- Exercise instructions:
In the forum thread about HBase, which version of HBase Shell does the shell output show?

- Text section:
· · ·

Thanks for your reply J-D
my comments, inline
> > on first start, HBase master could not start, we had to rmr /hbase from
> > zookeeper. Is it safe ? By the way, why do we have to do that ?
>
> You should not have to do that, what was the reason the master didn't
> start? It's hard to answer "By the way, why do we have to do that ?"
> if you don't give us anything to ponder about.
>
>
Well, I can not reproduce it. But I take the opportunity to digress a bit.
Considering that this is a fresh start and that everything have been
stopped gracefully : is there any risk to remove the zookeeper content ?
What are the valuable data there ?
> > Lastly, we faced a weird "nil class" under hbase shell when we tried to
> > 'list'. It seems that the root cause was oldlogfiles.log like
> > /hbase/<table_name>/227772165/oldlogfile.log. There was nothing but this
> > file under /hbase/<table_name>/227772165. Is it safe to remove them ?
>
> Woah hold on there, there's a lot of info missing.
>
> You say "we faced a weird 'nil class' ", what was it like?
>
> Then "It seems that the root cause was oldlogfiles.log", how so?
>
> And about "Is it safe to remove them ?", it depends... is 227772165 an
> active region? Is the file old? If yes to both, then it's safe to
> delete as it would just be an old leftover which was fixed in the
> meantime.
>
>
Yes right, here are the details :
hbase shell output :
HBase Shell; enter 'help<RETURN>' for list of supported commands.
Type "exit<RETURN>" to leave the HBase Shell
Version 0.92.0, r1231986, Mon Jan 16 13:16:35 UTC 2012
hbase(main):001:0> list
TABLE
ERROR: undefined method `map' for nil:NilClass
Here is some help for this command:
List all tables in hbase. Optional regular expression parameter could
be used to filter the output. Examples:
hbase> list
hbase> list 'abc.*'
gives the corresponding error in master logs :
2012-03-01 08:56:33,338 WARN org.apache.hadoop.hbase.master.HMaster: Failed
getting all descriptors
org.apache.hadoop.hbase.TableExistsException: No descriptor for gre014749
at
org.apache.hadoop.hbase.util.FSTableDescriptors.get(FSTableDescriptors.java:164)
at
org.apache.hadoop.hbase.util.FSTableDescriptors.getAll(FSTableDescriptors.java:182)
at
org.apache.hadoop.hbase.master.HMaster.getHTableDescriptors(HMaster.java:1554)
at sun.reflect.NativeMethodAccessorImpl.invoke0(Native Method)
at
sun.reflect.NativeMethodAccessorImpl.invoke(NativeMethodAccessorImpl.java:39)
at
sun.reflect.DelegatingMethodAccessorImpl.invoke(DelegatingMethodAccessorImpl.java:25)
at java.lang.reflect.Method.invoke(Method.java:597)
at
org.apache.hadoop.hbase.ipc.WritableRpcEngine$Server.call(WritableRpcEngine.java:364)
at
org.apache.hadoop.hbase.ipc.HBaseServer$Handler.run(HBaseServer.java:1326)
walking thru the HDFS:
hadoop_storage fs -lsr /hbase/gre014749
drwxr-xr-x - hadoop supergroup 0 2011-07-22 07:24
/hbase/gre014749/196843901
-rw-r--r-- 3 hadoop supergroup 188392 2011-07-22 07:24
/hbase/gre014749/196843901/oldlogfile.log
I could not find any reference to this region in status 'detailed'. And I
guess that if the region was in use, there should be additional files
under 196843901/ ?

· · ·

- Information provided:
Formula	Space group	System	Functional	Remark	Result
gas-phase ion-pair formation e⁻ + Cr(acac)2 → Cr(acac)⁺ + acac⁻ + e⁻	-	acac: acetylacetonato	ωB97M-V//ωB97X-D3(BJ)	not checked against measurements	minimum energy thermochemically required for the reaction at 0 K 8.23 eV
H2S adsorbed on bare monoclinic HfO2(001)	-	coverage 0.95 per nm², reacted: split into SH (on Hf) and H (on O), 1 S-H bond opened	RPBE-D3//r2SCAN+rVV10	not checked against measurements; the surface is metastable, as it has a lower form; other products may be lower	reactive adsorption energy relative to the gas-phase molecule (negative = exothermic) -1.86 eV
N in place of one Si atom 4.1 Å below the Si-terminated NbSi2(10-12) surface	-	N relaxes off the site	rev-vdW-DF2	-	N z-coordinate relative to the top atoms of the clean slab (positive towards vacuum) -3.18 angstrom; off-site relaxation distance of nitrogen 1.21 angstrom; shortest N–Si distance 1.83 angstrom; shortest N–Nb distance 1.96 angstrom; Bader charge on N -1.58 e; largest host-lattice atomic displacement u_max 0.20 angstrom
amorphous GaZnO_x (Ga/Zn = 5/1)	-	O atom (bonded to 2 Ga and 2 Zn; to 1 Ga and 2 Zn without the defect; 2.40 Å from the defect) at an O vacancy (charge 0; the missing O was bonded to 3 Ga; nearest metals Ga at 1.4 Å, Ga at 1.5 Å, Ga at 2.1 Å, Ga at 3.2 Å and Ga at 3.3 Å)	LAK on r2SCAN geometries	such values missed their lab check; a learned potential made the glass; the sign means little, as η is near 1	¹⁷O NMR quadrupolar coupling parameter C_Q -2.31 MHz
decomposition of *CNH to *NH and *C over PtSi(011) with Si termination (axis convention b < a < c)	-	-	rev-vdW-DF2	the surface itself rearranges	C-N bond length in the transition state (breaking bond) 2.22 angstrom; imaginary frequency of the transition state (magnitude, rigid slab) 355 cm⁻¹; net charge on the adsorbate at the saddle point (Bader partitioning) -1.85 e; change in forward activation energy on including zero-point energy -0.02 eV
oxygen vacancy, amorphous InGaZnO4, 270 K/ps cooling	-	168-atom sample no. 8, Fermi level at the conduction band minimum, against ½O2	DD-PBE0	a learned potential made the glass; not checked against measurements; corrected for the glass's own relaxation	minimum formation energy among the sites for charge +2 3.34 eV
ordinary bond between two Si atoms near the SiO2/Si(001) boundary in model 2	-	1.9 Å into the Si from interface 1, at a site bonded to 2 O + 2 Si	HSE06	one site in one model; one charge is only metastable; this method missed its lab check; includes rebonding	total mass-weighted displacement, +2/0 13.3 amu^½ Å
bare Ir(111)	-	C atom (in C6H18N3Si; bonded to 3 H and N; C-N 1.48 Å; one of 5 alike) of reacted SiH(NMe2)3 (split into C6H18N3Si (on Ir) and H (on Ir)), coverage 0.98 per nm²	RPBE ΔSCF on r2SCAN+rVV10 geometries	its lab check passed, but had no case like this; other products may be lower	EB(C 1s) (EF = 0, calibrated to one experimental line) 285.44 eV
beta-Ga2O3	C2/m	Ga-site Re, on the 4i site with 6 O neighbours at a mean 2.00 Å	HSE06	spin-orbit coupling matters here, and is left out; less sure for a partly filled d or f shell; the carriers may be the host's own; a charge may not be stable; the host's gap may be too narrow	ε(+4/+3) − Ev 0.34 eV; Ec − ε(+4/+3) 3.88 eV
amorphous HfSiO4	-	reaction Hf-O + NH3 → Hf-NH2 + H-O of one molecule with one Hf-O bond, at one 2.11 Å bond picked as typical, with the attacked Hf bonded to 6 O, and the leaving O to 1 Si and 2 Hf at angles of 92° and 135° to the bond	r2SCAN on r2SCAN+rVV10 geometries	the same calculation in r2SCAN+rVV10 missed its lab check on reaction energies; a learned potential made the glass; other bonds change too; the search is unsure in glasses with a metal; the attacked bond doesn't fully break	energy change on reaction, starting from the free gas and the gas-free glass (negative when favoured) 1.61 eV
a-SiO2 with an OH site density of 4.1 sites/nm²	-	reaction Mo(CO)6 → Mo(CO)5* + CO at a full inhibitor layer of 1,3-dimethylimidazol-2-ylidene (bound by IMe + H* → C5H9N2*; 0.7 per nm²), 1.45 nm² cell	ωB97M-V//r2SCAN+rVV10	not checked against measurements; one patch of a glass that a learned potential made; the slab has a lower form	reaction energy from the separated reactants to the adsorbed products -0.33 eV; net reaction energy with reactants and products at infinite separation -0.12 eV
Fe–Ni pair (neutral atoms, isolated)	-	lowest electronic state found, spin-unrestricted	scalar-relativistic r2SCAN	spin-contaminated, so the true ground state's may differ	2M_S at R = 0.3 Å 2; 2M_S at R = 0.5 Å 2; 2M_S at R = 1.1 Å 2
OH⁻ attack on a Si(OH)3-OSiF3 cluster representing SiO2 with Si–O bond rupture in aqueous medium	-	3 further explicit waters, etchant at 1 mol/L, associative path	ωB97M-V/C-PCM//B3LYP-D4	this method missed its lab check	reactant-complex free energy at 25 °C, referenced to the free reactants -27.9 kJ/mol; free energy of activation from the separated reactants to the first transition state at 25 °C (Si–O bond formation with 2 hydrogen transfers) 18.7 kJ/mol; Gibbs free energy change for forming the intermediate adduct from the separated reactants at 25 °C -28.2 kJ/mol; Gibbs free energy of TS2 (Si–O bond cleavage) relative to the separated reactants at 25 °C -16.1 kJ/mol; free energy of the product complex with respect to the isolated reactants at 25 °C -49.9 kJ/mol
gaseous IrF6	-	name: iridium hexafluoride	ωB97X-D3(BJ)	-	charge on the Ir atom from Hirshfeld population analysis (HPA) 0.87 e; Hirshfeld atomic charge of each F -0.15 e; Hirshfeld spin population on the Ir atom 1.86; integrated spin density on each F atom (Hirshfeld partitioning) 0.19
gas-phase dissociative electron attachment e⁻ + ZnMe(NHtBu) → Zn(NHtBu)⁻ + CH3	-	-	r2SCAN-D4//ωB97X-D3(BJ)	not checked against measurements	minimum energy thermochemically required for the reaction at 0 K 1.81 eV
amorphous In-Ga-Zn oxide (In:Ga:Zn = 4:2:3)	-	In atom (bonded to 5 O and 1 H; to 5 O without the defect; 2.16 Å from the defect) at an O vacancy holding one H (charge +1; as H on metal; the missing O was bonded to 3 In; nearest metals In at 2.0 Å, In at 2.5 Å, Zn at 2.8 Å, In at 2.9 Å and In at 3.3 Å)	HSE06 on r2SCAN geometries	such values missed their lab check, which had only other elements; a learned potential made the glass	¹¹⁵In nuclear quadrupole coupling constant (C_Q) -356 MHz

· · ·

- Task response:
Version 0.92.0